Sunday, September 20, 2009

SAVANNAH GIRL


In Focus – By CR Brown

“Sylvia Shaw Judson is the woman who sculpted the statue that was bought by the family who put it in the graveyard that attracted the photographer who snapped the picture that was put on the book that became a best seller.”

Those are the words taken from an Internet article that point to the unlikely chain of events leading to the statue’s sudden notoriety.

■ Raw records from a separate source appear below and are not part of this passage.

Computed values

Zn3Cd2In2S8 (space group F222, #22); DFT-HSE06; distance from Zn to its farthest first-shell neighbor: 2.446 Å
ordered TaCuSiAs0.5P0.5 (space group P4mm, #99); LAK; ΔEf: -0.27 eV per atom
ZnHfN2 (space group I4_1/amd, #141); PET-OMAD-S (machine-learned potential); Voigt–Reuss–Hill shear modulus: 102.6 GPa; aggregate Young's modulus Y (VRH): 264.5 GPa; single-crystal elastic constant C11: 411.6 GPa; single-crystal elastic constant C12: 196.0 GPa; single-crystal elastic constant C13: 156.1 GPa; single-crystal elastic constant C33: 203.7 GPa
MgHf4InC2 (space group P-6m2, #187); DFT-HSE06; calculated bandgap energy: 0.00 eV
In4PAs2Sb (space group P-4m2); r2SCAN+D3(BJ); atomic volume: 28.9 Å3/atom
SnSi7 (space group P-43m); DFT-HSE06 (remark: doubtful: it includes the strain energy of another functional's geometry); mixing energy relative to Si and Sn in the Fd-3m structure: 80.37 meV/atom
MoNbS2Se2 (space group Amm2); HSE03; calculated bandgap energy: 0.00 eV
Pd2AuZn3 (space group P4/mmm, #123), +1% (001) biaxial strain; DFT-HSE06; near-Fermi-level density of states (DOS, window half-width ≈ 0.2 eV): 0.221 states/eV per atom; strain energy per atom: 1.414 meV/atom; mean in-plane stress σ∥ (positive = tensile): 1.086 GPa
NiTeSe (space group P3m1, #156); DFT-HSE06; atomic volume: 20.5 Å3/atom
CaY2O4 (space group Cmcm); DFT-PBEsol; ΔEf: -3.41 eV per atom
InSiS3 (space group P-31m, #162); SOGGA (remark: doubtful: it includes the strain energy of another functional's geometry); ΔEf: -0.61 eV per atom
MgLaLuSiO6 (space group R3); DFT-r2SCAN (remark: doubtful: two programs disagree under PBEsol); me*: 2.88 m_0
Sc2Te3 (space group C2/c), at 4 GPa; PET-OMAD-S (machine-learned potential); frequency of the lowest Γ-point optical mode (negative values denote imaginary frequencies): 41.03 cm^-1
DyWO4 (space group Cmmm, #65); DFT-PBEsol (remark: doubtful: the cells may be in different spin or electronic states, so their differences needn't come from the stated change); near-Fermi-level density of states (DOS, window half-width ≈ 0.2 eV): 1.328 states/eV per atom
MoCo2 (space group Cmcm, #63), P = 10 GPa; DFT-PBEsol; atomic volume: 11.3 Å3/atom
Ca3SiO5 (space group P-43m, #215); DFT-PBEsol (remark: doubtful); direction-averaged hole mass mh (harmonic mean): 2.276 m_0
LaInAlGe2 (space group P3m1, #156); DFT-PBEsol; atomic volume: 23.7 Å3/atom
Ti2TaCd (space group Fm-3m, #225); MS-B86bl; atomic volume: 17.6 Å3/atom
PbMg4SeTe4 (space group I4/mmm, #139), P = 2 GPa; DFT-r2SCAN; ΔV/V: -3.626 %
Rh6ZnGaSn4 (space group P6/mmm, #191); MACE-MPA-0 (machine-learned potential); atomic volume: 19.3 Å3/atom
TiSe (space group P6_3/mmc, #194); DFT (LDA); calculated bandgap energy: 0.00 eV
CsRb2I3 (space group P-3m1); PET-MAD-S 1.6 (machine-learned potential); B0: 10 GPa
BaMgC2O6 (space group R-3); DFT-HSE06; ΔEf: -2.25 eV per atom; vs experiment: BaMgC2O6 (R-3c): formation enthalpy -2351 kJ/mol, or -2.437 eV/atom (298.15 K, temperature dependence of the solubility product)
Mo2Al (space group Cmcm, #63); DFT-HSE06; frequency of the lowest Γ-point optical mode (negative values denote imaginary frequencies): 135.9 cm^-1
YRu2GeP (space group I4mm, #107); PET-OMat-S (machine-learned potential); atomic volume: 16.8 Å3/atom
β-WB (space group Cmcm), +1% uniaxial strain along [001]; DFT-r2SCAN; a: 3.155 Å; b lattice parameter: 8.429 Å; lattice parameter c: 3.125 Å; density ρ: 15.56 g cm⁻³; average nearest-neighbor distance ⟨dNN⟩: 2.102 Å; d_min(W–first shell): 2.328 Å; vs experiment: WB (Cmcm): a = 3.135, b = 8.454, c = 3.066 Å (on the paper's own axes); unstrained WB (β, Cmcm): density 16 g/cm³
SnCdS2 (space group R-3m); DFT-r2SCAN; frequency of the lowest Γ-point optical mode (negative values denote imaginary frequencies): 48.36 cm^-1
ordered Si0.5Ge0.5BiSe3 (space group P31m, #157); r2SCAN+D3(BJ); ΔEf: -0.43 eV per atom
In5Ga2P3Sb4 (space group R3m, #160); PET-MAD-S 1.6 (machine-learned potential); B0: 50 GPa
CdCuOS (space group P4/nmm), -0.75% biaxial strain in the (100) plane; optB88-vdW; atomic volume: 16.4 Å3/atom
Cs2AgSb (space group Cmcm, #63); DFT-PBEsol; ΔEf: -0.39 eV per atom
Re2FeSn3 (space group Cmmm, #65); SevenNet-0 (machine-learned potential) (remark: without LO-TO splitting); highest phonon wavenumber at q = 0 (without LO–TO splitting): 208 cm^-1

The story of “Savannah Girl” had its origin in 1936 when Judson, the daughter of an architect and writer, sculpted what was then referred to as “Bird Girl.” The statue was one of four commissioned sculptures that were originally cast in bronze. Two of those remained in the Lake Forest area of Chicago, one went to Massachusetts and the last ended up on the east coast. Lucy Boyd Trosdal of Savannah, Georgia managed to acquire the fourth piece, putting “Little Wendy” as she called it, at the family gravesite in Bonaventure Cemetery.

Fifty years passed before Jack Leigh photographed it in 1994 for the cover of the best selling novel ‘Midnight in the Garden of Good & Evil’ by John Berendt

The book was made into a movie by the same name in 1997. The highly-acclaimed film was directed by Clint Eastwood and starred Kevin Spacey, John Cusack and Jude Law to name a few.

The “Savannah Girl” statue pictured above is a descendant of the original “Bird Girl” piece, but it has undergone a change in appearance to allow for casting in concrete. Since 1994, the statue has enjoyed a great deal of commercial success with widespread use in both garden and landscape settings.

This rendition of "Savannah Girl" resides somewhere in the community of Heath, Alabama.